In a few angry words, Etan's father condemned the convicted man, Pedro Hernandez, as his sentencing culminated a case that affected police practices, parenting and the nation's consciousness of missing children.
"Pedro Hernandez, after all these years, we finally know what dark secret you had locked in your heart," Stan Patz said. "I will never forgive you. The god you pray to will never forgive you. You are the monster in your nightmares."
Patz's wife, Julie Patz, wiped tears from her eyes as she stood beside him.
Hernandez, 56, didn't look at them, speak or react as he got the maximum allowable sentence: 25 years to life in prison, meaning he won't be eligible for parole until he has served the 25 years.
The lead defense lawyer, Harvey Fishbein, told the court Hernandez wanted to express deep sympathy to the Patzes but also to say "he's an innocent man and he had nothing to do with the disappearance of Etan Patz."
Hernandez was a teenager working at a convenience shop in Etan's Manhattan neighborhood when the boy vanished in 1979, on the first day he was allowed to walk alone to his school bus stop.
Hernandez, who's from Maple Shade, New Jersey, confessed to choking Etan. But his lawyers have said he's mentally ill and his confession was false, and they are vowing to appeal his conviction.
In a sign of the case's impact on the law enforcement officials and everyday people enmeshed in it, the courtroom audience Tuesday included Manhattan District Attorney Cyrus R. Vance Jr., police officers who worked on the case over the years and a half-dozen former jurors.
Etan was among the first missing children pictured on milk cartons. His case contributed to an era of fear among American families, making anxious parents more protective of kids who many once allowed to roam and play unsupervised in their neighborhoods.
His parents' advocacy helped to establish a national missing-children hotline and to make it easier for law enforcement agencies to share information about such cases. The May 25 anniversary of his disappearance became National Missing Children's Day.
Still, "I don't think we ever believed that we could come to this point -- that we would ever actually find out what happened to our child," Stan Patz said after the sentencing. "There were so many false leads, so many blind alleys. So many years went by."
From the start, the 6-year-old's case spurred a huge manhunt and an enduring, far-flung investigation. But no trace of him has ever been found.

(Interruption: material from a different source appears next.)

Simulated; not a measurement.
{"formula": "La3TiAl8", "space_group": "R3m", "property": "electric field gradients and quadrupole couplings", "method": {"name": "r²SCAN", "program": "dft", "known_error": "In our tests on 74 crystals, none a known magnet or with a U, 83 quadrupole couplings lay typically 10% from the measured ones, but small ones can be far off, and in four salts with nearly degenerate d orbitals Fe's Mössbauer splittings were mostly 1.6 to 3 times too large."}, "notes": ["The gradients are for atoms at rest. Vzz is the tensor's principal value of largest size. A coupling is the size of eQVzz/h, for the isotope's tabulated quadrupole moment Q (Stone, IAEA, INDC(NDS)-0833, 2021). A site's number counts its element's sites in the structure's order.", "At La1, La2, La3 and Ti, a coarser mesh of k-points may change the gradient by up to a quarter, or by 0.04 × 10²¹ V/m² where it is small.", "The gradients are those of the magnetic state, whose order, uneven filling of the orbitals or slight distortion can give a site a gradient or an asymmetry that the structure's symmetry forbids. Where it makes a site's atoms differ, the largest is given. An NQR line leaves out the hyperfine field of that order, which would split it.", "The remaining notes are on the crystal's structure and ground state.", "r²SCAN can give a metal moments that are too large, or that the real one lacks, and can choose the wrong order."], "caution": "Some of these results are doubtful; see the notes after them.", "structure": {"cell": {"a": 5.611, "c": 27.785}, "sites": [["La", "3a", 0, 0, 0], ["La", "3a", 0, 0, 0.1263], ["La", "3a", 0, 0, 0.5034], ["Ti", "3a", 0, 0, 0.6243], ["Al", "3a", 0, 0, 0.3135], ["Al", "3a", 0, 0, 0.8145], ["Al", "9b", 0.1661, 0.8339, 0.8999], ["Al", "9b", 0.1676, 0.8324, 0.3946]], "relaxed_in": "r²SCAN", "starting_structure": "a guess, made by putting other elements into a known structure and scaling its cell"}, "values": {"sites": {"La1": {"Vzz_1e21_V_per_m2": 4.54, "asymmetry": 0.0, "isotope": "139La", "quadrupole_coupling_size_MHz": 22.6, "highest_NQR_line_MHz": 4.84}, "La2": {"Vzz_1e21_V_per_m2": -3.14, "asymmetry": 0.0, "isotope": "139La", "quadrupole_coupling_size_MHz": 15.6, "highest_NQR_line_MHz": 3.35}, "La3": {"Vzz_1e21_V_per_m2": -6.62, "asymmetry": 0.0, "isotope": "139La", "quadrupole_coupling_size_MHz": 33.0, "highest_NQR_line_MHz": 7.06}, "Ti": {"Vzz_1e21_V_per_m2": 0.02}, "Al1": {"Vzz_1e21_V_per_m2": 0.22, "asymmetry": 0.0, "Vzz_axis": "along c", "isotope": "27Al", "quadrupole_coupling_size_MHz": 0.772, "highest_NQR_line_MHz": 0.232}, "Al2": {"Vzz_1e21_V_per_m2": 1.99, "asymmetry": 0.0, "Vzz_axis": "along c", "isotope": "27Al", "quadrupole_coupling_size_MHz": 7.04, "highest_NQR_line_MHz": 2.11}, "Al3": {"Vzz_1e21_V_per_m2": 0.84, "asymmetry": 0.9, "Vzz_axis": "at 31° to its shortest bond (to Al)", "isotope": "27Al", "quadrupole_coupling_size_MHz": 2.96, "highest_NQR_line_MHz": 0.796}, "Al4": {"Vzz_1e21_V_per_m2": -1.3, "asymmetry": 0.71, "Vzz_axis": "at right angles to c", "isotope": "27Al", "quadrupole_coupling_size_MHz": 4.63, "highest_NQR_line_MHz": 1.28}}}, "ground_state": {"method": "r²SCAN", "program": "dft", "energy_above_hull_meV_per_atom": 102, "magnetic_order": "ferromagnetic"}, "notes_on_the_results": {"notes": ["By Löwdin's projections, Al2's p orbital along the axis of Vzz holds 0.62 electrons, and the two across it 0.77 each on average; Al3's p orbital along the axis of Vzz holds 0.66 electrons, and the two across it 0.79 each on average; Al4's p orbital along the axis of Vzz holds 0.79 electrons, and the two across it 0.71 each on average. These counts move charge from anions to cations, so they compare only between sites with like neighbours, and to about 0.03 electron. In our tests an imbalance of under 0.2 electron followed the gradient poorly.", "At Ti the asymmetry comes out as 0.00, and 49Ti's coupling and highest NQR line as 0.138 and 0.03 MHz. Only Vzz is given as a value, and it shows only that the gradient is near zero, since in a metal so small a one may be mostly the k-mesh's noise.", "Where the asymmetry is near 1, Vzz's sign and axis say little."]}, "run_times": {"this_property": ["r²SCAN single point with electric field gradients, 2 runs (12 atoms, spin-polarised): 25 s (392 k-points) and 53 s (864 k-points) on 16 vCPUs (AMD EPYC).", "r²SCAN single point (12 atoms, 400 k-points, spin-polarised): 39 s on 16 vCPUs (AMD EPYC).", "Together these used 31 vCPU-minutes."]}}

A civil court declared him dead in 2001.
Hernandez didn't become a suspect until police got a 2012 tip that he had made remarks many years before about having killed a child in New York.
Hernandez then confessed to police, saying he'd lured Etan into the store's basement by promising a soda, then choked him because "something just took over me." He said he put Etan, still alive, in a box and left it with curbside trash.
"I'm being honest. I feel bad what I did," Hernandez said in a recorded statement.
His lawyers say he confessed falsely because of a mental illness that makes him confuse reality with imagination. He also has a very low IQ.
The defense also pointed to another suspect, a convicted child molester whom some investigators and prosecutors -- and even Etan's parents -- pursued for years. That man made incriminating statements to authorities years ago about Etan but denied killing him and has since insisted he wasn't involved in the boy's disappearance. He was never charged.
Hernandez's February conviction came in a retrial. His first trial ended in a jury deadlock in 2015.
Manhattan state Supreme Court Justice Maxwell Wiley said on Tuesday he'd found prosecutors' case against Hernandez compelling. Hernandez, he said, "kept a terrible secret for 33 years."